Supreme Court decision ends recognition of a constitutional right to abortion
In a historic decision today, the Supreme Court rules abortion is no longer recognized as a constitutional right and states now have the power to limit, ban, or allow the practice in their state.
The Supreme Court ruling came through the court’s decision in a case titled, Dobbs v. Jackson Women’s Health Organization. The case looked at a Mississippi law that banned abortion after 15 weeks of pregnancy. The state of Mississippi petitioned the Court to overrule a lower court ruling that stopped the 15-week abortion ban.
This decision became public earlier this year after a leak of court papers and since the leak churches and pregnancy centers have been vandalized across the country.
Justice Samuel Alito wrote in the Court’s decision, “We end this opinion where we began. Abortion presents a profound moral question. The Constitution does not prohibit the citizens of each State from regulating or prohibiting abortion. Roe and Casey arrogated that authority. We now overrule those decisions and return that authority to the people and their elected representatives.”
“We hold that Roe and Casey must be overruled. The Constitution makes no reference to abortion, and no such right is implicitly protected by any constitutional provision, including the one on which the defenders of Roe and Casey now chiefly rely—the Due Process Clause of the Fourteenth
Amendment. That provision has been held to guarantee some rights that are not mentioned in the Constitution, but any such right must be “deeply rooted in this Nation’s history and tradition” and “implicit in the concept of ordered liberty.”

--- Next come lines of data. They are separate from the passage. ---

First-principles data

Crystal  Symmetry  Case  Functional  Remark  Result
AgAsTeO6  #163  F substitutional on O, in equilibrium with the host's decomposition products  r²SCAN with HSE06 band edges  further charges may be stable  formation energy with Fermi level at valence band top (charge +1) -0.01 eV; formation energy with Fermi level at valence band top (charge -1) 3.26 eV
SrLa2Ta2N6  I4/mmm  (001) surface, ending in N over La  r²SCAN  -  outer atoms move out from slab middle (N) -0.01 Å
zinc-blende ZnSe  -  Hf hopping between interstitial positions, q = +2  r²SCAN  -  migration barrier (in all three dimensions) 0.73 eV
4H-silicon carbide  -  Ge–O complex (Ge_Si–O_C)  r²SCAN  -  lowest energy found relative to the nearest pair (charge +2, 3.61 Å apart) 0.10 eV; lowest energy found relative to the nearest pair (charge +2, 3.62 Å apart) 0.11 eV
praseodymium arsenide(110) slab  #225  a half layer of PrAs termination above PrAs  r²SCAN+rVV10  -  tensile surface stress averaged over directions 0.5 N/m
Ca8AsP3I4  #166  O substitutional on As  r²SCAN+rVV10 with HSE06 band edges  further charges may be stable  unpaired electrons (charge +1) 0.00; unpaired electrons (charge 0) 1
Bi2Sr2O5(101) slab  #11  Bi termination above O (out of SrO), 2 O, Bi, Sr (out of SrO), Sr and 2 O  r²SCAN  -  outer atoms move out from slab middle (Bi) -0.16 Å
InAuZr(110) slab  #216  InAuZr termination above InAuZr, from the bulk band edges  HSE06  -  electron affinity 4.0 eV
Pr4NS3Cl3  P63mc  (11-20) surface, ending in Cl (out of PrSCl) over PrS (out of PrSCl) and Pr2NSCl, from the bulk band edges  HSE06  4f levels left out  electron affinity 2.4 eV
Ni3Yb(10-11) slab  #166  a half layer of Yb termination above Ni  r²SCAN  -  moment within spheres of topmost atoms (Yb) 0.26 μB; moment within spheres of topmost atoms (Ni) 0.53 μB
Na3SbO3  #217  Sb self-interstitial  r²SCAN with HSE06 band edges  further charges may be stable  unpaired electrons (charge +3) 0.00; unpaired electrons (charge +1) 0.00; unpaired electrons (charge 0) 1; unpaired electrons (charge -1) 0.00
AlCuTeS(110) slab  #24  CuAlS2 termination above CuAlTe2, from the bulk band edges  r²SCAN  -  electron affinity 4.0 eV
PbxMn1−xSe (x = 0.75)  #225  randomly substituted solid solution  r²SCAN+rVV10  -  mean sizes of spin moments in atomic spheres (Mn) 4.44 μB
indium titanate  #62  F substitutional on O, 4c position, (x, y, z) = (0.37, 0.25, 0.15)  HSE06  -  transition level above valence band (+1/0) 3.69 eV; transition level below conduction band (+1/0) 0.00 eV
distrontium rhodate  #142  dilute limit of Co doping  r²SCAN  it replaces Rh; with a chemical potential of -1.2 eV for the replaced atom  heat of solution from its element -1.60 eV
monoclinic Ta6S  -  -  r²SCAN  -  calculated band gap with spin-orbit coupling 0.00 eV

Formula, Symmetry, Case, Functional, Remark, Result, expt.
hexagonal hafnium diboride, -, -, HSE06, doubtful: it includes the strain energy of another functional's geometry, formation energy -1.09 eV/atom, formation enthalpy -80 kcal/mol (298 K)
AgAl4, "R-3m, rhombohedral", "+2% strain along the [11-20] axis, no transverse cell relaxation", HSE06, -, lowest optical phonon at the zone centre (negative if imaginary) 71.10 cm⁻¹, -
{"formula": "Sc2Al", "sg": "P63/mmc", "case": "(11-20) surface", "xc": "DFT-r2SCAN", "work function [eV]": 3.72}
{"formula": "orthorhombic NbPSe", "sg": "Immm, #71", "case": "wavelength: 555, thickness: 200", "xc": "DFT-PBEsol", "minimum plasma frequency over polarization directions [eV]": 2.83, "middle principal plasma frequency normalised by the highest": 0.97, "reflectance at 555 nm [%]": 50, "localised surface plasmon Q factor (−ε_1/ε_2) for 555 nm light": 0.00, "L*": 75.8, "CIELAB a*": -1}
{"formula": "La5Sb3", "sg": "P63/mcm", "xc": "DFT-r2SCAN", "shear elastic modulus [GPa]": 30, "modulus of elasticity [GPa]": 77}
{"formula": "orthorhombic ZnLaCsTe3", "sg": "Cmcm, #63", "xc": "DFT-r2SCAN", "shear elastic modulus [GPa]": 8, "modulus of elasticity [GPa]": 20}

DFT results

With r²SCAN+SOC, we obtain for ZrTiAs (I4/mmm) (external pressure of 10 GPa) a density of states within about 0.2 eV of the Fermi energy of 0.456 states/eV per atom.
With HSE06, we obtain for Ca₂Pt₂Sn (Immm) a lowest zone-center optical phonon frequency (negative if imaginary) of 78.99 cm-1.
Calculations on Bi4P2S3 (P-3m1) with HSE06+D3 (remark: without LO-TO splitting) yield a highest phonon wavenumber at q = 0 (without LO–TO splitting) of 285 cm-1.
With rigid-ion Morse (force field), we obtain for ordered Sr₀.₅Ca₀.₅O (P4/mmm) (external pressure of 2 GPa) (remark: without LO-TO splitting) a highest phonon wavenumber at q = 0 (without LO–TO splitting) of 509 cm-1.
With r²SCAN+SOC, we obtain for W₂IrNi (Pmm2) (uniaxial strain ε = -3% along [100]) a mean atomic volume of 14 Å^3/atom.
With PBEsol, we obtain for SnPbSi₂O₈ (Cmmm) (remark: without LO-TO splitting) a highest phonon wavenumber at q = 0 (without LO–TO splitting) of 794 cm-1.
With PBEsol, we obtain for TiNb2CN2 (I4/mmm) a compression modulus of 295 GPa.
With revPBE0+SOC, we obtain for MgZrF₆ (R3̄) a mean atomic volume of 16 Å^3/atom.
Calculations on Sr₂Y₂CuAgSe₆ (Amm2) with r²SCAN+SOC (remark: doubtful: it includes the strain energy of another functional's geometry) yield a heat of formation of -1.8 eV/atom.
Calculations on TiSnPtS₆ (P3m1) with rev-vdW-DF2 yield a calculated direct band gap of 0.452 eV.
Calculations on alpha-As₂Se₃ with r²SCAN+D3(BJ) yield a lowest zone-center optical phonon frequency (negative if imaginary) of 19.12 cm-1.
With HSE06, we obtain for SrZn2O3 (Immm) (-3% biaxial strain in the (001) plane) a calculated direct band gap of 3.694 eV.
Calculations on Fe3CoSn8 (P422) with r2SCAN yield a lowest zone-center optical phonon frequency (negative if imaginary) of 72.97 cm-1.
With vdW-DF3-opt2, we obtain for InAl₂NAs₂ (P3m1) ((0001) plane strained biaxially by +1.5%) an E_strained − E_unstrained of 4.468 meV/atom and an average in-plane normal stress (+ tensile, − compressive) of 2.368 GPa.
With PET-OMAD-S (machine-learned potential), we obtain for Zn2AsBr (P-4m2) a lowest zone-center optical phonon frequency (negative if imaginary) of 47.48 cm-1.
With r2SCAN, we obtain for MgC₂ (P4₂/mnm) a mean atomic volume of 13 Å^3/atom.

Simulation summary

cubic tin disulfide in Fd$\bar{3}$m | r2SCAN+rVV10 | volume: 23.2 Å³ per atom
rhombohedral barium zinc oxide (Ba$_3$ZnO$_4$) in R$\bar{3}$c | r2SCAN | formation energy: -2.50 eV per atom
cubic TiW$_2$Re intermetallic in F$\bar{4}$3m, (110) surface | RPBE | adsorption energy of CO by RPBE: -2.18 eV
orthorhombic Sr$_3$Hg$_3$Sn$_2$ intermetallic in Cmcm, compare: mixture | LDA against the same mixture relaxed again | energy in LDA above the mixture of its competing phases: 21 meV per atom
orthorhombic Ga$_7$SbP$_8$Se$_{32}$ in I222, (013) surface | r2SCAN+rVV10 (remark: may be polar) | surface energy: 0.30 J/m²
C14 ScFe$_2$ in P6$_3$/mmc | r2SCAN | volume: 14.6 Å³ per atom; vs experiment: ScFe2 (Fd-3m): volume = 14.53 Å³/atom (diffraction)
cubic scandium molybdenum nitride (Sc$_3$MoN$_4$) in I$\bar{4}$3m, (100) surface | r2SCAN | surface energy: 1.39 J/m²
trigonal NiAuIn$_2$ intermetallic in P$\bar{3}$m1, H interstitial | r2SCAN | binding energy of one added H atom: -0.44 eV | volume that one added H atom takes up: 4.8 Å³ | change of the cell's net moment with one H atom added: 0.00 μB
DyRhO3 in Pnma | the study of doping limits (r2SCAN, against HSE06's band edges) | n-type doping limit below the conduction-band bottom: 0.614 eV | p-type doping limit above the valence-band top: -1.21 eV
Y2Ru2Al in Immm, (013) surface | r2SCAN | surface energy: 1.44 J/m²
orthorhombic zirconium rhodium phosphide (ZrRhP) in Pnma | r2SCAN+rVV10 | density: 8.21 g/cm³ | energy above competing phases: -198 meV/atom | cohesive energy: 6.53 eV/atom | states at Fermi level: 0.08 per eV per atom
TmIrO4 in P21/c | r2SCAN | density: 10.00 g/cm³ | energy above competing phases: 13 meV/atom
monoclinic MgTeO$_4$ in P2/c, element: O, face: (1 1 -1) | r2SCAN | energy of a vacancy of O in a face: 0.43 eV
monoclinic dicalcium ruthenate in P2$_1$/c | r2SCAN | shear modulus: 44 GPa | Young's modulus: 119 GPa
monoclinic titanium zinc oxide (Ti$_4$Zn$_2$O) in C2/m, (20$\bar{3}$) surface | r2SCAN | surface energy: 1.84 J/m²
tetragonal ZrAgIn$_2$ intermetallic in P4/mmm | r2SCAN, at 300 K with vibrations | volume at 300 K with vibrations by r2SCAN: 21.04 Å³ per atom
wurtzite-stannite Cu$_2$HgSiS$_4$ | r2SCAN+rVV10 | magnetic moment: 0.00 μB per atom
orthorhombic yttrium molybdenum nitride (YMoN$_3$) in Pna2$_1$, (111) surface | r2SCAN (remark: may be polar) | surface energy: 1.50 J/m²
rhombohedral NaAsS$_2$ in R$\bar{3}$, (01$\bar{1}$2) surface | r2SCAN | surface energy: 0.18 J/m²
orthorhombic LaSb$_3$O$_9$ in Cmcm | r2SCAN+rVV10 | formation energy: -2.07 eV per atom
cubic Zn$_4$Te$_3$Se in P$\bar{4}$3m, Fe interstitial | r2SCAN+rVV10, against HSE06's band edges | defect's donor level, below the conduction-band bottom: 0.11 eV | defect's deepest level, from the nearer band edge: 0.35 eV
CaB2C2 in I4/mcm | r2SCAN | density-of-states mass of the electrons: 1.05 mₑ | density-of-states mass of the holes: 1.74 mₑ | electrons' least distance to the next band, among the states near their edge: 2.81 eV | electron mass in the lightest direction: 0.59 mₑ | electron mass in the heaviest direction: 0.61 mₑ | distance from the electrons' edge to the other spin's: 0.00 eV
orthorhombic Mg$_2$ZnTeS$_2$ in Cmc2$_1$ | HSE06 | volume: 24.8 Å³ per atom
hexagonal TmHI$_2$ in P6$_3$/mmc | rev-vdW-DF2 | formation energy: -1.20 eV per atom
DFT results

PBEsol ΔSCF on r2SCAN+rVV10 geometries predicts that a surface Cu atom (bonded to 9 Cu, and to Cl and Mo of the adsorbate; 0.1 Å above the adsorbate-free surface's top heavy atom) beside the adsorbed product of the step MoOCl4 → MoOCl3* + Cl* on pristine Cu(111) (adsorbate coverage of 1.14 per nm²) (remark: its lab check passed, but had no case like this; may be in another magnetic state; the product may have lower forms) has a core-level Cu 2p3/2 binding energy (from the Fermi level, calibrated to one measured line) of 932.64 eV and a core-level Cu 2p3/2 binding-energy shift (relative to the substrate's own line) of -0.17 eV.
DFT results

| crystal | space group | case | method | net spin moment of the cell [μB] | largest spin moment on one atom [μB] |
|---|---|---|---|---|---|
| tetragonal SrTa2O6 | P4/mmm | neutral interstitial Sr, calculated in a cell of 36 atoms | DFT-LDA | 0.000 | 0.000 |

When Co7SrF16 [No. 225] is calculated with hybrid DFT (HSE06), the mean atomic volume is 11.1 Å^3/atom.

We ran hybrid DFT (HSE06) on W2Zn3Ca3O12 [No. 230] and found that its theoretical minimum direct band gap is 4.42 eV.

When CuNa2As [No. 63] is calculated with r2SCAN+rVV10, the elastic shear modulus is 22 GPa and the Young's modulus E is 55 GPa.

When the Al5Ir3Os5Fe2Ta2ZrHf2(201) surface [No. 5] (spin-restricted) is calculated with DFT (r2SCAN), the vacuum work function is 4.56 eV.

We ran DFT (r2SCAN) on the (110) surface of ZrRuSb [F-43m] and found that its specific surface energy is 1.45 J m⁻².

We ran DFT (r2SCAN) on La3RuSbSiO2Br [P4/nmm] and found that its area-weighted mean surface energy from the Wulff construction is 0.29 J m⁻², its Wulff area ratio A_{hkl}/A_total for the dominant form is 82 %, its flatness of the Wulff construction is 8.55, its elongation of the Wulff shape is 1 and its sphericity of the Wulff shape is 0.48.

We ran DFT (r2SCAN) on Pd3NiCsTe2 [No. 38] and found that its elastic shear modulus is 16 GPa and its Young's modulus E is 42 GPa.

When Ni8Co [No. 139] is calculated with DFT (r2SCAN), the magnetic moment per atom is 0.87 Bohr magnetons per atom.

When Ga2Li2Ge2Si10Se2S [No. 164] is calculated with r2SCAN+rVV10, the mean atomic volume is 20.7 Å^3/atom.

When WSr6O6F6 [No. 148] is calculated with hybrid DFT (HSE06), the theoretical energy gap is 5.09 eV.

We ran DFT (r2SCAN) on BeRu3 [No. 166] and found that its magnetic moment per atom is 0.00 Bohr magnetons per atom.

When Co4GeP3 [No. 11] is calculated with DFT (r2SCAN), the calculated density is 7.16 g/cm^3, the E_compound − E_competing phases is 7 meV per atom, the cohesive energy per atom is 4.55 eV/atom and the density of states at the Fermi energy is 0.31 per eV per atom.

When AlP [No. 186] is calculated with hybrid DFT (HSE06), the theoretical energy gap is 2.59 eV. Experiment gives AlP (zincblende, F-43m) a band gap of 2.45 eV (298 K, indirect).

When TaNb5C6 [P63/mcm] is calculated with DFT (r2SCAN), the elastic shear modulus is 209 GPa and the Young's modulus E is 513 GPa.

We ran r2SCAN+rVV10 on Ac4TeS5 [Cc] and found that its magnetic moment per atom is 0.00 Bohr magnetons per atom.

We ran r2SCANh on Sn8PdSrBa6O24 [No. 38] and found that its formation enthalpy is -2.28 eV/atom.

When ordered MnCoGe0.5Si0.5 [No. 99] is calculated with DFT (r2SCAN), the formation enthalpy is -0.28 eV/atom.

We ran DFT (r2SCAN) on Mn3La4O12 [No. 12] and found that its formation enthalpy is -3.01 eV/atom.

When GaAu2Sc [No. 123] is calculated with DFT (r2SCAN), the calculated density is 11.53 g/cm^3, the E_compound − E_competing phases is 146 meV per atom, the cohesive energy per atom is 3.98 eV/atom and the density of states at the Fermi energy is 0.48 per eV per atom.

When Na2LiAl2P3O12 [No. 142] is calculated with DFT (r2SCAN), the mean atomic volume is 9.5 Å^3/atom.

When VZnMg6O8 [No. 123] is calculated with r2SCAN+U, the mean atomic volume is 9.5 Å^3/atom.

When AlBaGe [No. 187] is calculated with DFT (r2SCAN), the magnetic moment per atom is 0.00 Bohr magnetons per atom.

When K2Sc9Te10 [P-3m1] is calculated with r2SCAN+rVV10 (remark: the magnetic order is undecided), the maximum local moment m_max is 0.54 μ_B, the Js is 0.03 T, the unsigned degree of spin polarisation at EF is 12 % and the energy gain of the FM state over the most stable alternative spin configuration is 0.0 meV per magnetic atom.

We ran derived from HSE06, and from the study of doping limits (r2SCAN, against HSE06's band edges) on LiHgGaS3 [Cc] and found that its Fermi energy range ΔEF between the two doping limits is 1.15 eV.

{"compound": "amorphous InGaZnO4 (a-InGaZnO4)", "system": "O atom (bonded to 2 In and 2 Zn; 3.47 Å from the defect) at an O vacancy holding one H (charge -1; as H on metal; the missing O was bonded to 1 In and 3 Zn; nearest metals In at 1.4 Å, Zn at 2.2 Å, Zn at 2.4 Å, Zn at 3.0 Å and In at 3.2 Å)", "method": "r²SCAN", "remark": "not checked against measurements; a learned potential made the glass; metals trap two of the electrons, and in HSE06 such forms are almost never as stable as charge +1; includes a lasting rearrangement of the glass; without the cell's charged background, about 0.2 eV higher per unit of positive charge; with the core hole its sign may differ", "O 1s XPS binding energy shift (initial-state approximation) referenced to the mean of all O sites in the defect-free film [eV]": -0.19, "change in the atom's initial-state O 1s binding energy on introducing the defect [eV]": -0.41}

W2Mo2S7Te (P3m1) by PBE+D3(BJ) => unit-cell parameter a 3.190 Å, lattice parameter c 24.63 Å, density 6.972 g/cm^3, mean nearest-neighbour (NN) spacing 2.432 Å, distance from tungsten to the closest atom in its first coordination shell 2.414 Å, maximum first-shell W–neighbour separation r$_{max}$ 2.416 Å
orthorhombic GaAl$_2$As$_3$ (#44), (001) plane strained biaxially by +2% by rev-vdW-DF2 => m$_e$* 0.08 mₑ
tetragonal RhNiAl$_2$ (#123) by SevenNet-0 (machine-learned potential) => lowest optical phonon frequency at Γ (imaginary shown as negative) 116.6 cm-1
tetragonal Li$_2$AlPTe (#123) by PET-OMat-S (machine-learned potential) (remark: without LO-TO splitting) => top zone-centre optical mode 440 cm-1
trigonal W$_3$MoS$_7$Se (#156), [1-100] axis strained uniaxially by -1.5% by PBE+D3(BJ) => avg. transverse strain ε$_T$ 0.261 %
InAlN2 (P3m1), at 1.5 GPa by r²SCAN => V/N 13 Å³ per atom
monoclinic zirconium titanate (#4) by GGA-PBEsol => computed E$_g$ 2.6 eV; vs measured: ZrTiO4 (alloy, Pbcn): band gap 3.65 eV (diffuse reflectance at room temperature)
PdAuPb4 (I422), -1.2% biaxial strain in the (001) plane by PET-MAD-S 1.6 (machine-learned potential) => strain-induced change in total energy 1.408 meV/atom, mean in-plane normal stress in the tension-positive convention -0.758 GPa
Co2FeMg (Fm-3m) by GGA-PBE => compression modulus 139 GPa
tetragonal TlAlSb$_2$ (#115) by GGA-PBEsol => density 6.011 g/cm^3, mean nearest-neighbour (NN) spacing 2.734 Å, unit-cell parameter a 4.521 Å, lattice parameter c 6.418 Å, average distance from the Tl site to its 4 nearest neighbors 2.855 Å
rhombohedral PbGeBiAs (#160) by DFT-LDA => near-Fermi-level density of states (DOS, window half-width ≈ 0.2 eV) 0.322 states/eV per atom, mean Fermi speed 10.60 10⁵ m/s
rhombohedral Ga$_5$P$_2$As$_3$ (#160), (0001) plane strained biaxially by -3% by PET-OMAD-S (machine-learned potential) => strain-induced change in total energy 20.63 meV/atom, mean in-plane normal stress in the tension-positive convention -5.324 GPa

CCC on Ni-terminated δ-Ni2Si(100), indexed with b < a < c was studied in rev-vdW-DF2 (remark: this method missed its lab check), where its reaction energy of formation from gaseous CH4 and gaseous H2 equals 6.29 eV.
CH3C(C)O adsorbed on Ru(0001) was studied in RPBE//rev-vdW-DF2 (remark: the same calculation in rev-vdW-DF2 missed its lab check), where its energy of formation from CH4(g), H2O(g) and H2(g) equals 3.88 eV.
Within RPBE//rev-vdW-DF2, SiH2Br adsorbed on Si-terminated tetragonal MoSi2(112) (remark: the same calculation in rev-vdW-DF2 missed its lab check; some starts fell apart, so it may be short-lived) is found to have an energy of formation from SiH4(g), HBr(g) and H2(g) of -1.17 eV.
adsorbed Nb(CH3)Cl2 on Si-terminated NbSi2(10-12) was studied in optB88-vdW//rev-vdW-DF2 (remark: the same calculation in rev-vdW-DF2 missed its lab check; the surface itself rearranges), where its formation energy relative to Nb(s), CH4(g), HCl(g) and H2(g) equals -2.96 eV.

The opinion continued, “The right to abortion does not fall within this category. Until the latter part of the 20th century, such a right was entirely unknown in American law. Indeed, when the Fourteenth Amendment was adopted, three-quarters of the States made abortion a crime at all stages of pregnancy. The abortion right is also critically different from any other right that this Court has held to fall within the Fourteenth Amendment’s protection of “liberty.” Roe’s defenders characterize the abortion right as similar to the rights recognized in past decisions involving matters such as intimate sexual relations, contraception, and marriage, but abortion is fundamentally different, as both Roe and Casey acknowledged, because it destroys what those decisions called “fetal life” and what the law now before us describes as an “unborn human being.”
“Roe was egregiously wrong from the start. Its reasoning was exceptionally weak, and the decision has had damaging consequences. And far from bringing about a national settlement of the abortion issue, Roe and Casey have enflamed debate and deepened division. It is time to heed the Constitution and return the issue of abortion to the people’s elected representatives. “The permissibility of abortion, and the limitations, upon it, are to be resolved like most important questions in our democracy: by citizens trying to persuade one another and then voting… That is what the Constitution and the rule of law demand.”